[Pvfs2-users] Problem with restarting pvfs on a cluster

Sam Lang slang at mcs.anl.gov
Tue Oct 9 14:45:58 EDT 2007


On Oct 9, 2007, at 12:57 PM, Raimondo Giammanco wrote:

> Hello Mr. Lang,
>
>  the master is a different unit type, different from the nodes that  
> are
> blades in a rack mounted cluster.
>
> The mount command provides on the master:
> ##################
> /dev/sda1 on / type ext3 (rw)
> none on /proc type proc (rw)
> none on /sys type sysfs (rw)
> none on /dev/pts type devpts (rw,gid=5,mode=620)
> usbfs on /proc/bus/usb type usbfs (rw)
> none on /dev/shm type tmpfs (rw)
> none on /proc/sys/fs/binfmt_misc type binfmt_misc (rw)
> sunrpc on /var/lib/nfs/rpc_pipefs type rpc_pipefs (rw)
> nfsd on /proc/fs/nfsd type nfsd (rw)
> ##################
>
>
> while on the node it is
> ##################
> /dev/ram0 on / type ext2 (rw)
> none on /proc type proc (rw)
> none on /sys type sysfs (rw)
> none on /dev/pts type devpts (rw,gid=5,mode=620)
> usbfs on /proc/bus/usb type usbfs (rw)
> none on /dev/shm type tmpfs (rw)
> /dev/md0 on /tmp type ext3 (rw)
> /dev/md1 on /pvfs2-storage-space type ext3 (rw)
> none on /proc/sys/fs/binfmt_misc type binfmt_misc (rw)
> sunrpc on /var/lib/nfs/rpc_pipefs type rpc_pipefs (rw)
> 10.0.0.254:/home on /home type nfs (rw,addr=10.0.0.254)

■ Work task
Use the mailing-list message about restarting pvfs on a cluster to answer these questions.
(a) In what kind of cluster are the nodes blades?
(b) According to the master's mount output, which device is mounted on / and what is its file system type?
(c) On the node, where is /dev/md1 mounted?

■ Dataset entries

Relaxed structures from a DFT study of cyclo[CH2CH2CH2CHCHCH] adsorbed on Ir(111)

They can include metastable forms and reference structures, such as a clean host or a free molecule. Learned potentials proposed many of the starting structures, and made any amorphous part.

A slab (C6H9Ir96), relaxed in rev-vdW-DF2 with the first 64 atoms held:
111
Lattice="10.9144 0 0 -5.4572 9.4522 0 0 0 30" pbc="T T F"
Ir 1.364 0.788 6
Ir 4.093 0.788 6
Ir 6.822 0.788 6
Ir 9.55 0.788 6
Ir 0 3.151 6
Ir 2.729 3.151 6
Ir 5.457 3.151 6
Ir 8.186 3.151 6
Ir -1.364 5.514 6
Ir 1.364 5.514 6
Ir 4.093 5.514 6
Ir 6.822 5.514 6
Ir -2.729 7.877 6
Ir 0 7.877 6
Ir 2.729 7.877 6
Ir 5.457 7.877 6
Ir 0 0 8.228
Ir 2.729 0 8.228
Ir 5.457 0 8.228
Ir 8.186 0 8.228
Ir -1.364 2.363 8.228
Ir 1.364 2.363 8.228
Ir 4.093 2.363 8.228
Ir 6.822 2.363 8.228
Ir -2.729 4.726 8.228
Ir 0 4.726 8.228
Ir 2.729 4.726 8.228
Ir 5.457 4.726 8.228
Ir -4.093 7.089 8.228
Ir -1.364 7.089 8.228
Ir 1.364 7.089 8.228
Ir 4.093 7.089 8.228
Ir 0 1.575 10.456
Ir 2.729 1.575 10.456
Ir 5.457 1.575 10.456
Ir 8.186 1.575 10.456
Ir -1.364 3.938 10.456
Ir 1.364 3.938 10.456
Ir 4.093 3.938 10.456
Ir 6.822 3.938 10.456
Ir -2.729 6.301 10.456
Ir 0 6.301 10.456
Ir 2.729 6.301 10.456
Ir 5.457 6.301 10.456
Ir -4.093 8.665 10.456
Ir -1.364 8.665 10.456
Ir 1.364 8.665 10.456
Ir 4.093 8.665 10.456
Ir 1.364 0.788 12.684
Ir 4.093 0.788 12.684
Ir 6.822 0.788 12.684
Ir 9.55 0.788 12.684
Ir 0 3.151 12.684
Ir 2.729 3.151 12.684
Ir 5.457 3.151 12.684
Ir 8.186 3.151 12.684
Ir -1.364 5.514 12.684
Ir 1.364 5.514 12.684
Ir 4.093 5.514 12.684
Ir 6.822 5.514 12.684
Ir -2.729 7.877 12.684
Ir 0 7.877 12.684
Ir 2.729 7.877 12.684
Ir 5.457 7.877 12.684
Ir 1.369 2.356 14.897
Ir 4.101 2.352 14.899
Ir 6.822 2.351 14.899
Ir 9.552 2.355 14.892
Ir -2.72 4.727 14.892
Ir 0.007 4.746 14.918
Ir 2.732 4.727 14.893
Ir 5.463 4.723 14.895
Ir -4.086 7.09 14.892
Ir -1.356 7.094 14.902
Ir 1.367 7.096 14.902
Ir 4.094 7.091 14.893
Ir -2.698 9.436 14.937
Ir 0.004 9.43 14.94
Ir 2.707 9.433 14.935
Ir -5.454 9.451 14.899
Ir 0.009 1.572 17.078
Ir 2.723 1.589 17.078
Ir 5.467 1.615 17.076
Ir 8.211 1.587 17.075
Ir -1.357 3.925 17.081
Ir 1.38 3.925 17.078
Ir 4.101 3.942 17.077
Ir 6.84 3.942 17.078
Ir 0.013 6.247 17.083
Ir -2.742 6.28 17.067
Ir 2.766 6.278 17.068
Ir 5.469 6.295 17.08
Ir -4.102 8.652 17.08
Ir 4.126 8.653 17.081
Ir -1.393 8.678 17.207
Ir 1.413 8.677 17.204
H 5.459 1.711 19.094
H 0.009 6.748 19.202
C 0.008 7.864 19.168
C -1.267 8.525 19.354
C 1.283 8.529 19.351
H -2.08 7.837 19.615
H 2.097 7.842 19.617
H 3.306 0.951 19.963
H 7.619 0.959 19.954
C 5.463 1.16 20.085
C 4.19 0.335 20.202
C 6.739 0.341 20.198
H 5.462 1.99 20.81
H 4.072 0.017 21.258
H 6.862 0.024 21.253

A slab (C6H9Ir96), relaxed in rev-vdW-DF2 with the first 64 atoms held:
111
Lattice="10.9144 0 0 -5.4572 9.4522 0 0 0 30" pbc="T T F"
Ir 1.364 0.788 6
Ir 4.093 0.788 6
Ir 6.822 0.788 6
Ir 9.55 0.788 6
Ir 0 3.151 6
Ir 2.729 3.151 6
Ir 5.457 3.151 6
Ir 8.186 3.151 6
Ir -1.364 5.514 6
Ir 1.364 5.514 6
Ir 4.093 5.514 6
Ir 6.822 5.514 6
Ir -2.729 7.877 6
Ir 0 7.877 6
Ir 2.729 7.877 6
Ir 5.457 7.877 6
Ir 0 0 8.228
Ir 2.729 0 8.228
Ir 5.457 0 8.228
Ir 8.186 0 8.228
Ir -1.364 2.363 8.228
Ir 1.364 2.363 8.228
Ir 4.093 2.363 8.228
Ir 6.822 2.363 8.228
Ir -2.729 4.726 8.228
Ir 0 4.726 8.228
Ir 2.729 4.726 8.228
Ir 5.457 4.726 8.228
Ir -4.093 7.089 8.228
Ir -1.364 7.089 8.228
Ir 1.364 7.089 8.228
Ir 4.093 7.089 8.228
Ir 0 1.575 10.456
Ir 2.729 1.575 10.456
Ir 5.457 1.575 10.456
Ir 8.186 1.575 10.456
Ir -1.364 3.938 10.456
Ir 1.364 3.938 10.456
Ir 4.093 3.938 10.456
Ir 6.822 3.938 10.456
Ir -2.729 6.301 10.456
Ir 0 6.301 10.456
Ir 2.729 6.301 10.456
Ir 5.457 6.301 10.456
Ir -4.093 8.665 10.456
Ir -1.364 8.665 10.456
Ir 1.364 8.665 10.456
Ir 4.093 8.665 10.456
Ir 1.364 0.788 12.684
Ir 4.093 0.788 12.684
Ir 6.822 0.788 12.684
Ir 9.55 0.788 12.684
Ir 0 3.151 12.684
Ir 2.729 3.151 12.684
Ir 5.457 3.151 12.684
Ir 8.186 3.151 12.684
Ir -1.364 5.514 12.684
Ir 1.364 5.514 12.684
Ir 4.093 5.514 12.684
Ir 6.822 5.514 12.684
Ir -2.729 7.877 12.684
Ir 0 7.877 12.684
Ir 2.729 7.877 12.684
Ir 5.457 7.877 12.684
Ir 0 0 14.898
Ir 5.472 0.011 14.909
Ir 8.187 0.016 14.905
Ir 1.369 2.357 14.905
Ir 4.111 2.357 14.915
Ir 6.822 2.362 14.934
Ir 9.536 2.353 14.905
Ir 0.002 4.715 14.894
Ir 2.749 4.714 14.911
Ir 5.471 4.713 14.915
Ir 8.184 4.708 14.909
Ir -4.087 7.081 14.892
Ir -1.357 7.084 14.899
Ir 1.374 7.092 14.894
Ir 4.1 7.088 14.905
Ir -2.719 9.45 14.892
Ir 0.01 1.564 17.085
Ir 2.725 1.556 17.076
Ir -1.317 3.942 17.06
Ir 1.382 3.929 17.083
Ir 4.1 3.934 17.087
Ir -2.711 6.313 17.076
Ir 0.02 6.289 17.078
Ir 2.745 6.29 17.083
Ir 5.471 6.313 17.077
Ir -1.366 8.642 17.076
Ir 1.384 8.62 17.06
Ir -4.081 8.657 17.079
Ir 4.107 8.661 17.085
Ir 5.452 1.526 17.166
Ir 8.188 1.574 17.208
Ir 6.86 3.966 17.168
C 6.026 1.369 19.229
C 7.365 2.046 19.174
C 7.276 3.543 19.231
H 4.357 3.772 19.203
H 6.147 0.292 19.436
H 8.266 3.98 19.442
H 8.154 1.591 19.804
H 4.02 1.474 20.047
H 6.171 5.221 20.05
C 5 1.953 20.202
C 4.888 3.467 20.154
C 6.252 4.132 20.204
H 4.232 3.842 20.956
H 5.332 1.666 21.223
H 6.667 3.989 21.224

A slab (C6H9Ir96), relaxed in rev-vdW-DF2 with the first 64 atoms held:
111
Lattice="10.9144 0 0 -5.4572 9.4522 0 0 0 30" pbc="T T F"
Ir 1.364 0.788 6
Ir 4.093 0.788 6
Ir 6.822 0.788 6
Ir 9.55 0.788 6
Ir 0 3.151 6
Ir 2.729 3.151 6
Ir 5.457 3.151 6
Ir 8.186 3.151 6
Ir -1.364 5.514 6
Ir 1.364 5.514 6
Ir 4.093 5.514 6
Ir 6.822 5.514 6
Ir -2.729 7.877 6
Ir 0 7.877 6
Ir 2.729 7.877 6
Ir 5.457 7.877 6
Ir 0 0 8.228
Ir 2.729 0 8.228
Ir 5.457 0 8.228
Ir 8.186 0 8.228
Ir -1.364 2.363 8.228
Ir 1.364 2.363 8.228
Ir 4.093 2.363 8.228
Ir 6.822 2.363 8.228
Ir -2.729 4.726 8.228
Ir 0 4.726 8.228
Ir 2.729 4.726 8.228
Ir 5.457 4.726 8.228
Ir -4.093 7.089 8.228
Ir -1.364 7.089 8.228
Ir 1.364 7.089 8.228
Ir 4.093 7.089 8.228
Ir 0 1.575 10.456
Ir 2.729 1.575 10.456
Ir 5.457 1.575 10.456
Ir 8.186 1.575 10.456
Ir -1.364 3.938 10.456
Ir 1.364 3.938 10.456
Ir 4.093 3.938 10.456
Ir 6.822 3.938 10.456
Ir -2.729 6.301 10.456
Ir 0 6.301 10.456
Ir 2.729 6.301 10.456
Ir 5.457 6.301 10.456
Ir -4.093 8.665 10.456
Ir -1.364 8.665 10.456
Ir 1.364 8.665 10.456
Ir 4.093 8.665 10.456
Ir 1.364 0.788 12.684
Ir 4.093 0.788 12.684
Ir 6.822 0.788 12.684
Ir 9.55 0.788 12.684
Ir 0 3.151 12.684
Ir 2.729 3.151 12.684
Ir 5.457 3.151 12.684
Ir 8.186 3.151 12.684
Ir -1.364 5.514 12.684
Ir 1.364 5.514 12.684
Ir 4.093 5.514 12.684
Ir 6.822 5.514 12.684
Ir -2.729 7.877 12.684
Ir 0 7.877 12.684
Ir 2.729 7.877 12.684
Ir 5.457 7.877 12.684
Ir 0 0.011 14.904
Ir 2.727 0.001 14.895
Ir 5.463 0.002 14.891
Ir 8.193 0.006 14.902
Ir 1.349 2.349 14.92
Ir 6.854 2.346 14.941
Ir 9.554 2.343 14.933
Ir 4.097 2.362 14.901
Ir -2.72 4.714 14.901
Ir 0.002 4.716 14.894
Ir 2.731 4.719 14.889
Ir 5.463 4.72 14.9
Ir -4.091 7.092 14.898
Ir -1.362 7.086 14.895
Ir 1.371 7.088 14.891
Ir 4.1 7.109 14.917
Ir 2.749 1.565 17.081
Ir 5.436 1.563 17.076
Ir 1.393 3.946 17.066
Ir 4.098 3.936 17.079
Ir -1.361 3.973 17.074
Ir 6.819 3.952 17.081
Ir -2.723 6.304 17.08
Ir 0.011 6.3 17.078
Ir 2.734 6.286 17.079
Ir 5.468 6.292 17.081
Ir 1.344 8.636 17.062
Ir 4.099 8.616 17.079
Ir -4.067 8.65 17.077
Ir -1.358 8.656 17.079
Ir 0.04 1.599 17.183
Ir 8.143 1.573 17.25
C 9.325 0.855 19.165
H -0.748 3.76 19.206
H 3.947 9.197 19.225
C -0.339 1.606 19.294
C 8.032 1.429 19.418
H 7.242 0.698 19.617
H 0.47 1 19.727
H 7.685 3.571 19.66
C -0.493 2.967 19.963
C 7.953 2.692 20.275
H 0.47 3.29 20.387
H 7.135 2.566 21.002
C -1.632 2.968 20.985
H -1.675 3.936 21.505
H 9.469 2.192 21.75
Relaxed structures: I-42m Zr3GeO8(001) on R-3m GaGeTe(0001)

3 cells of Zr3GeO8(001) on 5 of GaGeTe(0001), with [1-10] along [10-10]; the film is strained by −0.9% and −4.6% in the plane and +2.2% along its normal. The learned potential PET-MAD placed the film on the substrate, for up to three pairs of terminations. DFT then relaxed up to 6 Å on each side of the interface, with the rest of the substrate held and the rest of the film rigid, and the same atoms of each slab alone.

The interface (20 Ga, 32 Ge, 96 O, 20 Te and 36 Zr atoms), relaxed in r2SCAN+rVV10:
204
Lattice="0 7.0215 0 -10.1347 -3.5107 0 0 0 57.6" pbc="T T F"
Te -10.127 -3.508 7.086
Te -8.1 0.002 7.086
Te -4.046 0.002 7.086
Te -6.073 3.513 7.086
Te -2.019 3.513 7.086
Ga -8.101 -2.338 8.342
Ga -10.128 1.173 8.342
Ga -6.074 1.173 8.342
Ga -2.021 1.173 8.342
Ga -4.047 4.684 8.342
Ge -8.107 -2.341 10.766
Ge -6.08 1.17 10.766
Ge -2.026 1.17 10.766
Ge -4.053 4.681 10.766
Ge 0.001 4.681 10.766
Ge -6.081 -1.17 11.578
Ge -8.108 2.34 11.578
Ge -4.054 2.341 11.578
Ge 0 2.341 11.578
Ge -2.027 5.851 11.578
Ga -6.081 -1.17 14.002
Ga -8.108 2.34 14.002
Ga -4.054 2.341 14.002
Ga 0 2.341 14.002
Ga -2.027 5.851 14.002
Te -8.108 0 15.262
Te -4.054 0 15.262
Te 0 0 15.262
Te -6.081 3.511 15.262
Te -2.027 3.511 15.262
Te -6.081 -1.17 18.828
Te -8.108 2.34 18.828
Te -4.054 2.341 18.828
Te 0 2.341 18.828
Te -2.027 5.851 18.828
Ga -8.108 0 20.088
Ga -4.054 0 20.088
Ga 0 0 20.088
Ga -6.081 3.511 20.088
Ga -2.027 3.511 20.088
Ge -8.108 0 22.512
Ge -4.054 0 22.512
Ge 0 0 22.512
Ge -6.081 3.511 22.512
Ge -2.027 3.511 22.512
Ge -8.104 -2.338 23.306
Ge -6.079 1.167 23.315
Ge -2.02 1.171 23.306
Ge -4.054 4.683 23.306
Ge -0.003 4.682 23.307
Ga -8.102 -2.336 25.73
Ga -6.08 1.154 25.748
Ga -2.016 1.165 25.732
Ga -4.057 4.685 25.73
Ga -0.01 4.676 25.733
Te -10.114 -1.165 26.993
Te -6.079 -1.189 27.013
Te -8.121 2.345 26.967
Te -4.037 2.344 26.968
Te -2.046 5.856 26.993
O -7.661 0.566 29.859
O -4.508 0.571 29.857
O -0.905 0.58 29.858
O -7.885 4.132 29.859
O -4.284 4.128 29.861
O -1.129 4.094 29.857
Ge -9.462 -2.917 30.645
Ge -6.084 0.585 30.646
Ge -2.706 4.104 30.645
Zr -9.462 0.583 30.833
Zr -2.706 0.584 30.834
Zr -6.084 4.117 30.835
O -9.475 -1.408 31.612
O -6.082 -0.919 31.623
O -6.091 2.11 31.588
O -9.455 2.584 31.596
O -2.71 2.585 31.596
O -2.706 5.614 31.612
O -8.134 0.588 32.534
O -4.035 0.594 32.527
O -1.377 0.587 32.533
O -7.414 4.107 32.528
O -4.755 4.101 32.535
O -0.657 4.102 32.527
Zr -7.747 -1.16 33.442
Zr -4.373 -1.165 33.43
Zr -7.751 2.345 33.423
Zr -0.991 2.34 33.427
Zr -4.369 2.351 33.436
Zr -0.995 5.856 33.437
O -9.442 -1.535 34.418
O -6.057 -0.786 34.421
O -6.065 1.971 34.408
O -9.436 2.73 34.41
O -2.678 2.73 34.41
O -2.687 5.487 34.417
O -7.994 0.591 35.191
O -4.124 0.606 35.189
O -1.238 0.591 35.191
O -7.502 4.112 35.189
O -4.616 4.098 35.191
O -0.746 4.116 35.189
Zr -9.437 -2.915 36.122
Zr -6.059 0.596 36.122
Zr -2.68 4.106 36.122
Ge -9.438 0.596 36.179
Ge -2.681 0.596 36.179
Ge -6.059 4.107 36.179
O -6.056 -1.397 37.088
O -9.449 -0.922 37.087
O -2.692 -0.922 37.087
O -9.434 2.114 37.088
O -2.677 2.114 37.088
O -6.07 2.588 37.087
O -7.408 0.59 37.834
O -4.717 0.602 37.832
O -0.652 0.59 37.834
O -8.095 4.112 37.832
O -4.03 4.101 37.834
O -1.339 4.112 37.832
Zr -7.748 -1.159 38.79
Zr -4.37 -1.158 38.776
Zr -7.748 2.353 38.776
Zr -4.37 2.352 38.79
Zr -0.992 2.353 38.776
Zr -0.992 5.862 38.79
O -6.054 -1.534 39.789
O -9.444 -0.783 39.787
O -2.688 -0.783 39.787
O -9.432 1.977 39.789
O -2.675 1.977 39.789
O -6.066 2.728 39.787
O -7.497 0.588 40.522
O -4.622 0.608 40.522
O -0.74 0.588 40.522
O -8 4.119 40.522
O -4.119 4.099 40.522
O -1.244 4.119 40.522
Ge -9.438 -2.915 41.524
Zr -9.437 0.596 41.467
Ge -6.059 0.596 41.524
Zr -2.68 0.596 41.467
Zr -6.059 4.106 41.467
Ge -2.681 4.107 41.524
O -9.434 -1.397 42.433
O -6.07 -0.922 42.431
O -6.056 2.114 42.433
O -9.449 2.589 42.431
O -2.692 2.589 42.431
O -2.677 5.625 42.433
O -8.095 0.602 43.177
O -4.03 0.59 43.178
O -1.339 0.602 43.177
O -7.408 4.101 43.178
O -4.717 4.112 43.177
O -0.652 4.101 43.178
Zr -7.748 -1.158 44.121
Zr -4.37 -1.159 44.134
Zr -7.748 2.352 44.134
Zr -4.37 2.353 44.121
Zr -0.992 2.352 44.134
Zr -0.992 5.863 44.121
O -9.432 -1.534 45.133
O -6.066 -0.783 45.132
O -6.054 1.977 45.133
O -9.444 2.728 45.132
O -2.688 2.728 45.132
O -2.675 5.488 45.133
O -7.988 0.605 45.877
O -4.13 0.591 45.875
O -1.232 0.605 45.877
O -7.509 4.101 45.875
O -4.61 4.116 45.877
O -0.752 4.101 45.875
Zr -9.437 -2.916 46.824
Zr -6.059 0.594 46.824
Zr -2.681 4.105 46.824
Ge -9.438 0.595 46.858
Ge -2.682 0.595 46.858
Ge -6.06 4.106 46.858
O -6.065 -1.389 47.744
O -9.437 -0.93 47.743
O -9.443 2.121 47.744
O -2.687 2.121 47.744
O -6.059 2.581 47.743
O -2.681 6.091 47.743
O -7.435 0.597 48.567
O -4.69 0.595 48.566
O -0.678 0.597 48.567
O -8.068 4.106 48.566
O -4.057 4.108 48.567
O -1.312 4.106 48.566
Zr -7.751 -1.16 49.473
Zr -4.374 -1.16 49.476
Zr -7.752 2.351 49.476
Zr -4.373 2.351 49.473
Zr -0.996 2.351 49.476
Zr -0.995 5.862 49.473
O -6.063 -1.288 50.508
O -9.44 -1.032 50.507
O -9.441 2.223 50.508
O -2.685 2.223 50.508
O -6.062 2.479 50.507
O -2.684 5.99 50.507

The strained slab of I-42m Zr3GeO8(001) alone (12 Ge, 96 O and 36 Zr atoms), relaxed in r2SCAN+rVV10:
144
Lattice="0 7.0215 0 -10.1347 -3.5107 0 0 0 34.56" pbc="T T F"
O -7.659 0.593 6.956
O -4.499 0.598 6.953
O -0.903 0.593 6.956
O -7.877 4.109 6.953
O -4.281 4.103 6.956
O -1.121 4.109 6.953
Ge -9.456 -2.915 7.737
Ge -6.078 0.596 7.737
Ge -2.7 4.107 7.737
Zr -9.457 0.596 7.935
Zr -2.701 0.596 7.935
Zr -6.079 4.107 7.935
O -9.465 -1.402 8.701
O -6.077 -0.917 8.702
O -6.087 2.109 8.701
O -9.455 2.594 8.702
O -2.699 2.594 8.702
O -2.708 5.62 8.701
O -8.129 0.593 9.637
O -4.029 0.599 9.629
O -1.373 0.593 9.637
O -7.407 4.11 9.629
O -4.751 4.104 9.637
O -0.651 4.11 9.629
Zr -7.734 -1.156 10.54
Zr -4.356 -1.163 10.526
Zr -7.734 2.347 10.526
Zr -0.978 2.347 10.526
Zr -4.356 2.355 10.54
Zr -0.978 5.866 10.54
O -9.428 -1.536 11.514
O -6.041 -0.782 11.515
O -6.05 1.975 11.514
O -9.419 2.729 11.515
O -2.663 2.728 11.515
O -2.672 5.486 11.514
O -7.977 0.588 12.293
O -4.107 0.605 12.291
O -1.221 0.589 12.293
O -7.486 4.116 12.291
O -4.599 4.099 12.293
O -0.729 4.116 12.291
Zr -9.419 -2.914 13.223
Zr -6.041 0.596 13.223
Zr -2.663 4.107 13.223
Ge -9.42 0.597 13.28
Ge -2.664 0.597 13.28
Ge -6.042 4.107 13.28
O -6.038 -1.396 14.189
O -9.431 -0.922 14.188
O -2.675 -0.922 14.188
O -9.416 2.115 14.189
O -2.66 2.115 14.189
O -6.053 2.589 14.188
O -7.391 0.591 14.935
O -4.699 0.602 14.934
O -0.634 0.591 14.935
O -8.078 4.113 14.934
O -4.013 4.102 14.935
O -1.321 4.113 14.934
Zr -7.731 -1.158 15.891
Zr -4.353 -1.157 15.878
Zr -7.731 2.353 15.878
Zr -4.352 2.352 15.891
Zr -0.975 2.353 15.878
Zr -0.974 5.863 15.891
O -6.036 -1.533 16.89
O -9.426 -0.782 16.889
O -2.67 -0.782 16.889
O -9.415 1.978 16.89
O -2.658 1.978 16.89
O -6.048 2.729 16.889
O -7.479 0.589 17.623
O -4.605 0.609 17.623
O -0.723 0.589 17.623
O -7.983 4.12 17.623
O -4.101 4.1 17.623
O -1.226 4.12 17.623
Ge -9.42 -2.914 18.625
Zr -9.419 0.596 18.568
Ge -6.042 0.597 18.625
Zr -2.663 0.596 18.568
Zr -6.041 4.107 18.568
Ge -2.664 4.107 18.625
O -9.416 -1.396 19.534
O -6.053 -0.922 19.533
O -6.038 2.115 19.534
O -9.431 2.589 19.533
O -2.675 2.589 19.533
O -2.66 5.625 19.534
O -8.078 0.602 20.278
O -4.013 0.591 20.279
O -1.321 0.602 20.278
O -7.391 4.102 20.279
O -4.699 4.113 20.278
O -0.634 4.102 20.279
Zr -7.731 -1.157 21.222
Zr -4.352 -1.158 21.235
Zr -7.731 2.352 21.235
Zr -4.353 2.353 21.222
Zr -0.974 2.352 21.235
Zr -0.975 5.864 21.222
O -9.415 -1.533 22.235
O -6.048 -0.782 22.233
O -6.036 1.978 22.235
O -9.426 2.729 22.233
O -2.67 2.729 22.233
O -2.658 5.489 22.235
O -7.971 0.606 22.978
O -4.113 0.591 22.977
O -1.214 0.606 22.978
O -7.491 4.102 22.977
O -4.593 4.117 22.978
O -0.735 4.102 22.977
Zr -9.42 -2.916 23.925
Zr -6.042 0.595 23.925
Zr -2.663 4.106 23.925
Ge -9.421 0.596 23.96
Ge -2.664 0.596 23.96
Ge -6.042 4.107 23.96
O -6.047 -1.389 24.845
O -9.42 -0.929 24.844
O -9.425 2.122 24.845
O -2.669 2.122 24.845
O -6.042 2.581 24.844
O -2.663 6.092 24.844
O -7.417 0.597 25.668
O -4.672 0.595 25.668
O -0.661 0.598 25.668
O -8.051 4.106 25.668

■ Your solution
(a) A rack mounted cluster.
(b) /dev/sda1, with type ext3.
(c) On /pvfs2-storage-space.